Assets accrued by married couples over the course of their marriage can take on many forms. Connecticut residents facing divorce are keenly aware of the fact that in an equitable distribution state, these assets are divided based upon a court decision of what is “fair” to both parties. It may come as a surprise to some individuals, however, that this distribution extends to stock options of certain types.
Generally speaking, if a non-employed spouse is given stock options in a company by an employed spouse, the law looks upon these assets as “gifts.” As a result, ownership rights to those options are the exclusive property of the non-employed spouse as would be the case with any tangible or intangible gift. However, this is not necessarily the case all the time.

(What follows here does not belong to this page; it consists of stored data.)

Relaxed structures: amorphous SiO2/HfO2 with an oxide layer of 75% Ta and 25% Te

Each slab has the added oxide between SiO2 below and HfO2 above. Learned potentials melted, quenched and relaxed it. DFT then relaxed only its middle, for up to 12 steps.

A slab (Hf24O115Si24Ta6Te2), relaxed in r2SCAN:
171
Lattice="10.5 0 0 0 10.5 0 0 0 30" pbc="T T F"
O 3.287 2.171 5.329
O 3.533 9.895 5.273
O 1.272 0.677 5.362
O 3.229 7.18 5.623
O 9.991 2.781 5.716
O 2.45 4.68 5.84
Si 2.821 0.724 5.876
O 5.011 3.895 6.017
O 9.232 0.253 6.065
Si 0.002 1.269 6.123
O 7.404 2.807 6.172
Si 3.462 3.5 6.236
Si 3.416 8.642 6.304
Si 2.376 6.126 6.534
Si 8.826 3.444 6.644
O 8.62 5.064 6.743
O 0.836 6.633 6.696
Si 6.089 3.212 7.02
O 1.993 8.897 7.1
O 4.726 8.61 7.237
O 7.237 9.408 7.191
O 6.768 6.92 7.436
Si 8.752 9.887 7.365
O 3.221 0.674 7.482
O 9.786 8.64 7.537
Si 0.744 7.982 7.626
O 0.48 1.343 7.683
O 5.498 1.942 7.842
O 3.233 3.182 7.835
Si 7.53 5.58 7.859
Si 6.188 8.374 7.855
O 3.021 6.167 8.049
O 6.457 4.384 8.071
O 9.069 2.975 8.186
Si 3.953 1.817 8.384
O 8.807 0.345 8.684
Si 9.789 1.639 8.743
O 1.176 7.607 9.173
O 8.133 5.83 9.348
O 6.202 8.626 9.444
Si 2.622 6.881 9.477
O 3.808 1.343 9.894
O 3.77 7.915 9.985
O 10.13 1.801 10.319
O 5.828 6.359 10.639
Si 5.284 7.891 10.566
Si 7.238 5.537 10.675
O 2.491 5.84 10.683
O 6.941 3.971 10.846
O 4.019 3.695 10.91
Si 4.169 2.126 11.262
O 5.714 1.768 11.624
Si 3.117 4.787 11.719
Si 9.65 1.521 11.866
O 8.121 6.074 11.912
Te 9.449 8.618 12.011
O 5.563 8.68 11.954
Si 6.817 2.902 12.06
O 9.137 10.473 12.065
O 8.318 2.341 12.279
O 1.817 4.004 12.276
O 3.092 1.711 12.404
O 0.424 1.841 12.799
O 0.57 8.697 12.834
O 4.107 5.361 12.863
Si 1.843 2.585 13.071
O 3.122 8.581 13.099
O 6.166 3.616 13.346
Te 4.706 9.594 13.432
Si 7.915 6.41 13.506
O 8.329 8.05 13.475
Si 5.284 4.875 13.913
O 6.404 6.075 13.96
O 9.003 5.579 14.299
O 1.122 6.435 14.37
O 6.678 0.202 14.457
Ta 1.744 8.29 14.503
O 2.171 2.918 14.587
O 5.304 8.351 14.692
O 2.521 10.082 15.183
O 4.548 4.418 15.261
O 9.56 0.673 15.429
Ta 0.004 5.455 15.55
O 0.218 8.713 15.593
O 3.008 7.504 15.709
O 10.02 3.607 15.754
Ta 7.823 0.212 15.858
Si 4.522 7.952 16.104
Hf 3.08 3.481 16.27
O 4.106 1.771 16.591
O 9.76 6.637 16.672
O 5.332 6.68 16.666
O 1.616 4.958 16.823
O 7.989 9.082 16.811
Ta 2.961 0.315 16.895
Hf 10.099 2.071 16.868
O 4.386 9.324 16.947
O 7.834 1.71 17.041
O 1.608 1.858 16.996
Ta 10.127 8.585 17.409
O 1.33 9.765 17.635
O 6.947 4.162 17.997
O 3.976 4.513 18.116
Ta 5.723 5.497 18.173
O 0.92 7.43 18.404
O 9.467 10.263 18.475
O 9.554 2.992 18.631
O 8.898 7.693 18.733
Hf 2.058 5.613 18.769
O 3.407 0.093 18.877
O 3.426 7.231 18.886
O 6.277 7.25 18.941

For example, in the case of a non-qualified employer stock option, such options are considered marital property if and when a divorce is set in motion. This means they will be susceptible to the same equitable distribution laws governing the dispensation of all the couple’s assets. The differences between these scenarios can be extremely complicated, which is why seeking the support of a professional in preparing for a divorce case involving this level of complication can be so beneficial to both parties.
Divorce is not easy, and it is even less easy to navigate complicated concepts like asset division while emotions run high and other priorities are asserting themselves. Connecticut residents thankfully have many resources at their disposal that can help to support couples through the divorce process. Seeking the opinion and guidance of a divorce professional can make a huge difference in how a separation agreement plays out.